Obituary: Fr Conrad Pepler
Monday 22 November 1993
CONRAD PEPLER - priest, Dominican, lecturer, editor, publisher, writer, bed-maker, washer-up and much else - was responsible for setting up the first Roman Catholic conference centre in the UK, Spode House, in Staffordshire.
He was born Stephen Pepler, in 1908, the second son of HDC Pepler and his artist wife, Clare Whiteman, in Hammersmith, west London, where his father was running a working-men's club. 'I was, alas, an uplifter, much concerned to change the habits of the people,' quoted Fr Brocard Sewell in an appreciation written at the time of Hilary Pepler's death in 1951. He was involved in Borstal schools and the Home Office wanted to recruit him. He wrote one or two books. This restless, highly talented man decided he could not bring up six children in the city, and in 1916 followed his friend Eric Gill to Ditchling in Sussex. There he and Gill, largely with Pepler money, set up the Guild of St Joseph and St Dominic, a lay community of band workers, farmers, craftsmen and printer, St Dominic's Press; Pepler was the printer.
Stephen, whose father had become a Roman Catholic in 1916 under the auspices of Fr Vincent McNabb and Eric Gill, went to the Dominican school at Hawkesyard Priory, Staffordshire, and after he left worked for three years in the printing shop with his father. In 1927 Stephen decided himself to become a Dominican; and he became Conrad Pepler OP.
He found himself in the community at Hawkesyard. Among the students were some brilliant men; he always thought that he had been educated by them rather than by the official teachers. After his ordination at Blackfriars, Oxford, in 1933, and his first theology degree, he went to Rome to get the second, the licence to teach. He returned to Rome to teach there himself, in 1939, but, with Italy's entry into the war, came back to England in the summer of 1940.
He started there the unlikely story of his various careers. He was appointed acting editor of the Dominican review Blackfriars, when the editor became a chaplain in the RAF; and editor in 1942.

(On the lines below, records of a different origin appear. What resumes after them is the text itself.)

Simulation summary

InAlTe₃ (R3m) was studied in HSE12 (remark: doubtful: the result may have an error that comes from the set-up or the analysis), where its N(E) within ~0.4 eV of EF equals 0.167 states/eV per atom.

Within HSE06, Sc3CoAl3Sn2 (P31m) is found to have a N(E) within ~0.4 eV of EF of 0.297 states/eV per atom.

Within r2SCAN, Fe4Pt3CuNi (Cm) is found to have a N(E) within ~0.4 eV of EF of 0.607 states/eV per atom, a spin polarization ratio near the Fermi energy of -53.30 % and a maximum spin magnetic moment on a single atom of 3.126 Bohr magnetons.

SrHf₃As₄ (P6₃/mmc) was studied in PBEsol, where its N(E) within ~0.4 eV of EF equals 0.351 states/eV per atom.

Ti_Mo⁰ in Ti₃MoAl₂ (P-3m1) (periodic cell with 54 atoms) was studied in r2SCAN, where its N(E) within ~0.4 eV of EF equals 0.585 states/eV per atom.

Within rVV10, TaW3S6Se2 (P-6m2) is found to have a N(E) within ~0.4 eV of EF of 0.213 states/eV per atom.

V_Sc⁰ (next to 2 As, 3 Bi and 1 P) in ordered Sc₂P₀.₅As₀.₅Bi (P2/m) (periodic cell with 32 atoms) was studied in r2SCAN, where its N(E) within ~0.4 eV of EF equals 0.316 states/eV per atom.

V_Nb⁰ in Ti₃Ta₄NbC₄ (P3m1) (periodic cell with 48 atoms) was studied in r2SCAN, where its N(E) within ~0.4 eV of EF equals 0.621 states/eV per atom.

Within optB88-vdW, Au_Zn (site 2 of 3) in BaZn₅ (Cmcm) (on 1 of 20 sublattice sites) is found to have a N(E) within ~0.4 eV of EF of 0.418 states/eV per atom.

A neutral Ca vacancy in Ca2AgZn4Ge3 (P-4m2) (30-atom cell) was studied in BEEF-vdW, where its N(E) within ~0.4 eV of EF equals 0.303 states/eV per atom.

Within r2SCAN, Zr_Y (20-fold site) in Y₃Ag₂Al₇ (R-3m) (Zr doping level: 16.7%) is found to have a N(E) within ~0.4 eV of EF of 0.329 states/eV per atom.

Within HSE06, Sc6Ag5Cu (Immm) is found to have a N(E) within ~0.4 eV of EF of 0.573 states/eV per atom.

Ti₄NiAgAl₆ (Imm2) was studied in r²SCAN-L, where its N(E) within ~0.4 eV of EF equals 0.688 states/eV per atom.

Within PBEsol, V_Sc⁰ in ScTiPd₂ (P4/mmm) (periodic cell with 32 atoms) is found to have a N(E) within ~0.4 eV of EF of 1.066 states/eV per atom.

Within HSE06, Hf₄TiV₂N₇ (R3m) (remark: not the ground state; doubtful) is found to have a N(E) within ~0.4 eV of EF of 0.341 states/eV per atom.

Within r2SCAN, Hg_Ga in Mg₃Ga (Pmmn) (on 1 of 8 sublattice sites) is found to have a N(E) within ~0.4 eV of EF of 0.347 states/eV per atom.

Within HSE06, CaAgGe₂ (Pnma) is found to have a N(E) within ~0.4 eV of EF of 0.222 states/eV per atom.

Within PBEsol, Y₈SiSe₃S₄ (R-3m) is found to have a N(E) within ~0.4 eV of EF of 0.363 states/eV per atom.

Within PBEsol, ZrCoZn (P31m) is found to have a N(E) within ~0.4 eV of EF of 0.851 states/eV per atom.

P_C (site 4 of 4) in Ta₄V₃C₇ (R-3m) (P doping level: 14.3%) was studied in r²SCAN+SOC, where its N(E) within ~0.4 eV of EF equals 0.482 states/eV per atom.

Cu₃NiAl₄ (P4/mmm) was studied in r²SCAN+rVV10, where its N(E) within ~0.4 eV of EF equals 0.213 states/eV per atom.

Within r2SCAN, V_Al⁰ (site 2 of 4) in Rh₂Ni₅Al₇ (P2/m) (periodic cell with 28 atoms) is found to have a N(E) within ~0.4 eV of EF of 0.456 states/eV per atom.

Within r²SCAN+rVV10, F substituting for O (4-fold site) in FeCu3O6 (Cmmm) (1 in 18) (remark: not the ground state; doubtful: the cell isn't fully relaxed) is found to have a N(E) within ~0.4 eV of EF of 0.288 states/eV per atom, a spin polarization ratio near the Fermi energy of -43.14 %, a M_tot per cell of 20 Bohr magnetons and a maximum spin magnetic moment on a single atom of 3.966 Bohr magnetons.

Within WC, CaRhN (P4/mmm) is found to have a N(E) within ~0.4 eV of EF of 0.423 states/eV per atom.

A neutral Sc vacancy in Mg2Sc2Au2AgZn (P-4m2) (32-atom cell) was studied in HISS, where its N(E) within ~0.4 eV of EF equals 0.421 states/eV per atom.

Li_Zr in rock salt ZrN (Fm-3m) (Li doping level: 12.5%) was studied in AM05, where its N(E) within ~0.4 eV of EF equals 0.263 states/eV per atom.

Within LDA, LaRuSi₂ (P2₁/m) is found to have a N(E) within ~0.4 eV of EF of 0.440 states/eV per atom.

Ti₂ZnN MAX phase was studied in PBEsol+SOC, where its N(E) within ~0.4 eV of EF equals 0.540 states/eV per atom.

V_O⁰ (next to 2 Bi) in Ba₃FeBi₂O₉ (P-3m1) (periodic cell with 30 atoms) was studied in HSE06, where its N(E) within ~0.4 eV of EF equals 0.074 states/eV per atom, its spin polarization ratio near the Fermi energy equals 24.17 %, its M_tot per cell equals 8.527 Bohr magnetons and its maximum spin magnetic moment on a single atom equals 3.919 Bohr magnetons.

Ti5Re2Mo (Pmm2) was studied in HSEsol, where its N(E) within ~0.4 eV of EF equals 0.808 states/eV per atom and its enthalpy of mixing ΔH_mix from the Pmm2 end members Ti₅Mo₃ and Ti₅Re₃ equals -22.23 meV per atom.

Within LDA, NiIn₂ (Fddd) is found to have a N(E) within ~0.4 eV of EF of 0.457 states/eV per atom.

Ti₄SiC₂S (Amm2) was studied in vdW-DF3-opt2, where its N(E) within ~0.4 eV of EF equals 0.372 states/eV per atom.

During these years he went with his violin into the tube shelters in London, packed with potential platform sleepers. There, with the help of some of the brethren, with laity, and the enthusiastic encouragement of the Archbishop of Westminster, Cardinal Hinsley, he collaborated in hymn services and readings - the danger of bombs above, and the singing down below.
After the end of paper rationing Pepler found himself the editor of two monthly periodicals, Blackfriars and Life of the Spirit, and, under the imprint Blackfriars Publications, a publisher. Under his direction these periodicals were in no way 'sectarian' in the sense of taking a particular line; some might have thought that he was too catholic in the breadth of his acceptances. He hoped that the reviews would be 'scientific without being academic, popular without being cheap or vulgar', in fact in the tradition of Vie Intellectuelle and Vie Spirituelle of the French Dominicans. For anyone who chooses to look, Pepler's edited publications are full of still fascinating items.
When, much against his wishes, Pepler was told to go from Oxford to Hawkesyard to set up the old house as a conference centre, he sacrificed the time that had been consumed by his writing and reading for the service of others. Here again, his scope was very wide - from novice mistresses to priests who had left to get married.
Somehow he overcame all the difficulties that a time of change could richly provide. Spode House in his time had a character all its own, acknowledged by all the many thousands who visited it. There was nothing smart about it. It was, if anything, dingy; but this was overcome by the characters of the warden and his helpers, warm, delighted when people wanted second helpings, and himself at the hotplate, and later in the pantry. All were welcome, and, he hoped, felt at home. There had been a number of other conference centres started. None of them had the 'atmosphere' of Spode; most were materially superior. The question was, what was to happen when Father Conrad, this all-present personality, retired in 1981. Much against his will, he was sent to Cambridge, leaving the dreams, successes and ideals behind him. 'I never thought I would ever retire,' he said.
I asked someone who knew Conrad Pepler well what was his most notable characteristic; the answer, 'He was so humble, never pushed himself forward for his own sake.' But for the sake of the work it was quite another matter: for Conrad there was no other way.